Cue the Proustian moment, "suddenly rising up out of the depths of that darkness where it had seemed to lie forever entombed and striking like an Avenger, in order to inaugurate for me a new life, terrible and deserved, perhaps also to explode before my eyes the fateful consequences to which wicked actions give rise indefinitely." And so on.
Albertine the friend of Mlle Vinteuil and of her friend, a practicing and professional sapphist, this, compared with what I had imagined at my most suspicious, was ... a terrible terra incognita on which I had just set foot, a new phase of unsuspected suffering that was opening.
He's so jolted by the news that he asks Albertine to come stay the night at the hotel in Balbec, where, after she goes to her room on another floor, he is racked with sobs. "What I had dreaded, had long vaguely suspected in Albertine, what my instinct had isolated from her whole being, but what my arguments, guided by my desire, had slowly led me to deny, was true! ... For, pretty as Albertine was, how could Mlle Vinteuil, with her proclivities, not have asked her to satisfy them?"

He sends for Albertine and complicates matters more by making up a story about a woman he had left in Paris whom he had been planning to marry, and that he had been thinking of killing himself: "If I was going to die, I'd have liked to say goodbye to you." Albertine falls for this story: "I won't leave you again, I'm going to stay with you." He decides that he must take her to Paris, to prevent her from meeting her old girlfriend in Cherbourg. "True," he reflects, "I might have told myself that in Paris, if Albertine had these proclivities, she would find a great many other people with whom to gratify them." But he asks her anyway, realizing that with his mother in Combray and his father away on "a tour of inspection," they would be alone together in Paris.

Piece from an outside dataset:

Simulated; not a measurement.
{"formula": "V2Co2Ir", "space_group": "P4/mbm", "property": "relaxed structure and formation energy", "method": {"name": "r²SCAN", "program": "dft", "known_error": "On magnetic metals in our tests, it missed measured formation enthalpies by 0.08 eV per atom and volumes by 2% on average. Its competing phases and elements may have used any of our builds. Put on one zero, their energies agreed within 0.13 meV per atom in nine of ten, but about one magnetic run in fifty ended in another state."}, "notes": ["A learned potential took the relaxation's first steps, and DFT finished it. No distortion of lower symmetry was looked for, except any that an order of spins or orbitals brings, so the crystal may be unstable against one.", "The values with spin–orbit coupling rest on a further run, with no atom moved and the spins started along c. All the others leave it out.", "The hull is built from a list of measured and predicted phases of these elements, in the same method. Most of those were relaxed by a learned potential and then loosely by DFT, which in a few left the potential's cell as it was.", "In our tests the cohesive energies of 22 transition metals missed by 0.4 eV per atom on average, and a compound carries its elements' errors in proportion.", "The states at the Fermi level are averaged over about 0.1 eV.", "The formation energy is relative to bcc V, ferromagnetic fcc Co (lower in r²SCAN than its usual form) and fcc Ir.", "Our list of phases has no other structure of this formula, so none was compared.", "r²SCAN puts the magnetic metals Cr, Fe and Co too low in energy beside many of their compounds, so one that has been made can seem unstable, most of all where that element is among its competing phases. In our tests, the formation energies of CoSb, Co₂P, Zr₂Co, HfCo₂, FeGe, FeSi and Cr₃Si lay about 0.1 to 0.2 eV per atom above measured ones, but those of Pt's alloys with Cr or Fe (CrPt₃, FePt, FePt₃ and Fe₃Pt) lay about as far below.", "r²SCAN can give a metal moments that are too large, or that the real one lacks, and can choose the wrong order."], "caution": "Some of these results are doubtful; see the notes after them.", "values": {"formation_energy_eV_per_atom": -0.184, "energy_above_hull_meV_per_atom": 162, "cohesive_energy_eV_per_atom": 5.37, "band_gap_eV": 0.0, "states_at_fermi_level_per_eV_per_atom": 0.76, "unenhanced_sommerfeld_coefficient_mJ_per_K2_per_mol_of_atoms": 1.8, "density_g_per_cm3": 11.32, "volume_Å3_per_atom": 12.09, "magnetic_order": "antiferromagnetic", "kind_of_order_is_decided_in_this_method": false, "net_moment_μB_per_formula_unit": 0.0, "formation_energy_with_spin_orbit_eV_per_atom": -0.188, "band_gap_with_spin_orbit_eV": 0.0, "states_at_fermi_level_with_spin_orbit_per_eV_per_atom": 0.8, "dimensions_of_bonding": 3, "is_polar": false, "nearest_neighbours_Å": {"V–Co": 2.31, "Co–Ir": 2.59}, "neighbours": {"V": "6 Co (2 at 2.31 and 4 at 2.45 Å), 2 V at 2.80 Å and 4 Ir at 2.80 Å", "Co": "6 V (2 at 2.31 and 4 at 2.45 Å), 3 Co (1 at 2.35 and 2 at 2.80 Å) and 2 Ir at 2.59 Å", "Ir": "4 Co at 2.59 Å, 2 Ir at 2.80 Å and 8 V at 2.80 Å"}, "lowest_mixture_of_other_formulas": [{"formula": "V3Ir", "space_group": "Pm-3n", "share_of_atoms": 0.4, "formation_energy_eV_per_atom": -0.563, "structure_is_from": "the Materials Project"}, {"formula": "Co", "share_of_atoms": 0.4}, {"formula": "VIr", "space_group": "Cmmm", "share_of_atoms": 0.2, "formation_energy_eV_per_atom": -0.605, "structure_is_from": "the Materials Project"}], "energy_above_that_mixture_meV_per_atom": 162}, "structure": {"cell": {"a": 6.576, "c": 2.795}, "sites": [["V", "4g", 0.176, 0.676, 0], ["Co", "4h", 0.3736, 0.8736, 0.5], ["Ir", "2b", 0, 0, 0.5]], "relaxed_in": "r²SCAN", "before_relaxation": {"source": "a calculated one from the Alexandria database", "space_group": "P4/mbm", "cell": {"a": 6.63, "c": 2.806}, "sites": [["V", "4g", 0.1752, 0.6752, 0], ["Co", "4h", 0.3729, 0.8729, 0.5], ["Ir", "2b", 0, 0, 0.5]]}}, "notes_on_the_results": {"notes": ["The magnetic order is undecided, since the lowest states are too close to rank with confidence."]}, "run_times": {"relaxation_and_ground_state": ["The learned potential PET-OMat, first guess at the structure, which DFT may not use (10 atoms): 8 s on 4 vCPUs (AMD EPYC).", "r²SCAN single point, 5 runs (spin-polarised): from 38 s (10 atoms, 72 k-points) to 4.0 min (20 atoms, 128 k-points, light settings) on 4 vCPUs (Intel Xeon), summing to 16 min.", "r²SCAN single point, 9 runs (20 atoms, spin-polarised, light settings): from 30 s (128 k-points) to 2.8 min (160 k-points) on 16 vCPUs, summing to 12 min.", "r²SCAN relaxation, 2 runs (10 atoms, spin-polarised): 20 s (288 k-points, 5 steps) and 32 s (704 k-points, 6 steps) on 16 vCPUs (Intel Xeon).", "r²SCAN single point, 26 runs (10 atoms): from 14 s (252 k-points, light settings) to 92 s (252 k-points, spin-polarised, light settings) on 4 vCPUs (Intel Xeon), summing to 20 min.", "r²SCAN single point, 12 runs (spin-polarised): from 7 s to 31 s (both of those: 10 atoms, 252 k-points, light settings) on 16 vCPUs, summing to 3.5 min.", "r²SCAN single point with band energies (10 atoms, 704 k-points, bands at 294 k-points, spin-polarised): 42 s on 16 vCPUs (Intel Xeon).", "r²SCAN single point with density of states (10 atoms, 275 k-points, 2,200-point k-mesh for the density of states, spin-polarised): 20 s on 16 vCPUs (Intel Xeon).", "r²SCAN+SOC single point with density of states (10 atoms, 275 k-points, 2,200-point k-mesh for the density of states): 75 s on 16 vCPUs (Intel Xeon).", "Together these used 7.4 vCPU-hours."]}}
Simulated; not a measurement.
{"formula": "AlNpO3", "space_group": "R-3c", "property": "orbital make-up of the electronic states", "method": {"name": "r²SCAN+U (U = 1 eV on Np), with Löwdin's projections of the states", "program": "dft", "known_error": "We haven't tested it with a U on an f shell, and without a U another choice of orbitals often changes a share by 10 to 60% of itself, and typically moves a centre by 0.1 eV, or by 0.3 for an early metal's d and 0.7 for a metal's p."}, "notes": ["The DFT code projects the states on free atoms' orbitals, made orthogonal by Löwdin's method, and our own script averages over energy, so counts and shares are approximate.", "A shell's centre is the mean energy of the middle 80% of its filled states, over all its element's atoms, and its marks are the means around their 10% and 90% points. Its count includes its share of the bonds, so a formally empty shell has one too.", "What a shell has below the lowest energy that is counted, as in the 2s bands of N, O and F, is left out, so its count can be short.", "Energies are from the valence-band top, and states are counted down to −12 eV. A shell may have gaps between its marks, so its centre is a mean and needn't be a level. Weight in a distant band can pull a mark far out, and the centre too.", "The U lowers the filled states of the shell that it acts on and raises the empty ones, so these figures depend on its size.", "In reality the 5f states of Np are much changed by spin–orbit coupling and by correlation, which are left out, so their figures are only a rough guide.", "The shares of the highest filled and the lowest empty state are means over any states that are degenerate with them. Those within 0.3 eV can differ, since a flatter band nearby can outweigh that state.", "The rest of the states lies in shells that aren't named, such as most elements' outer s, or in no orbital, as between the atoms. Most metals' empty p shells aren't projected on, so their neighbours' counts and shares take in part of that weight.", "The d shell of Np is wide enough to take in part of the neighbours' states, so its weight in the filled states can be too high.", "The remaining notes are on the crystal's structure and ground state.", "The ground state's moments on neptunium are the spins alone, without the orbital moments that spin–orbit coupling brings. The real moments on neptunium, and their order, may be quite different, or they may vanish.", "With spin–orbit coupling a gap in r²SCAN+U is usually too narrow, so it needn't be nearer the real one than the gap without.", "r²SCAN+U can choose the wrong magnetic order, or give one to a crystal that really has none."], "caution": "The crystal's structure or ground state is in some doubt; see the notes after the results.", "values": {"filled_shells": {"Al 3p": {"electrons_per_atom": 0.6, "centre_eV": -6.34, "lower_mark_eV": -8.0, "upper_mark_eV": -4.3}, "Np 6d": {"electrons_per_atom": 1.1, "centre_eV": -5.06, "lower_mark_eV": -7.2, "upper_mark_eV": -3.2}, "Np 5f": {"electrons_per_atom": 4.2, "centre_eV": -0.28, "lower_mark_eV": -2.0, "upper_mark_eV": -0.1}, "O 2p": {"electrons_per_atom": 5.0, "centre_eV": -4.6, "lower_mark_eV": -7.2, "upper_mark_eV": -2.8}}, "shares_within_0.3_eV_of_the_valence_band_top_percent": {"Np 5f": 95, "O 2p": 4, "Np 6d": 1}, "shares_within_0.3_eV_of_the_conduction_band_bottom_percent": {"Np 6d": 65, "Np 5f": 27, "O 2p": 2, "the rest": 6}, "shares_of_the_highest_filled_state_percent": {"Np 5f": 93, "O 2p": 7}, "shares_of_the_lowest_empty_state_percent": {"Np 6d": 80, "Np 5f": 11, "O 2p": 2, "the rest": 8}}, "structure": {"cell": {"a": 5.326, "c": 12.99}, "sites": [["Al", "6b", 0, 0, 0], ["Np", "6a", 0, 0, 0.25], ["O", "18e", 0.4717, 0, 0.25]], "relaxed_in": "r²SCAN+U (U = 1 eV on Np)", "starting_structure": "a calculated one from the Open Quantum Materials Database"}, "ground_state": {"method": "r²SCAN+U", "program": "dft", "energy_above_hull_meV_per_atom": 0, "magnetic_order": "antiferromagnetic"}, "notes_on_the_results": {"notes": ["The remaining notes are on the crystal's structure and ground state.", "The electrons with a U may settle in several states, and this is the lowest that a search found in this cell."]}, "run_times": {"this_property": ["r²SCAN+U single point with density of states (10 atoms, 6×6×6 k-mesh, 13×13×13 k-mesh for the density of states, spin-polarised): 1.9 min on 16 vCPUs (Intel Xeon)."]}}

He reverts to his old childishness, likening his current emotional torment to "that which used to rise up into my room of old in Combray from the dining room, where I could hear, laughing and talking with strangers, amid the sound of forks, Mamma, who would not be coming up to say good night; like that which, for Swann, had filled the houses where Odette had gone to a soirée in search of unimaginable delights."

Albertine replies that she can't go to Paris now, and urges him to marry the woman there. He replies that he "wouldn't have wanted to make a young woman live with someone so sickly and so tiresome." She protests, of course. But he has revealed a truth about himself: "I was too given to believing that the moment I was in love I could not be loved, and that self-interest alone could attach a woman to me."

After she leaves him, she sends word that "she could, if I wanted, come to Paris that same day." The news reaches the hotel manager, who tries to persuade him to stay. And he has second thoughts on looking around the room:
I two or three times had the idea, momentarily, that the world in which this room and these bookcases were, and in which Albertine counted for so little, was perhaps an intellectual world, which was the sole reality, and my unhappiness something like that which we get from reading a novel, and which a madman alone could make into a lasting and permanent unhappiness, extending into his life. 
Unfortunately, he doesn't have the strength of will to stay in this reality. He has a vision of Albertine taking the place of Mlle. Vinteuil's friend in the room in Montjouvain where he had spied on on them. And when his mother comes to see him  he falls back into the old childishness, which she perhaps unwittingly encourages: "Remember that your mamma is leaving today and is going to be desolate at leaving her darling in this state. All the more, my poor child, because I hardly have time to console you." She has "the look she had worn in Combray for the first time when she had resigned herself to spending the night beside me, that look which at this moment bore an extraordinary resemblance to that of my grandmother when she allowed me to drink cognac."

And so he tells her: "I absolutely must marry Albertine."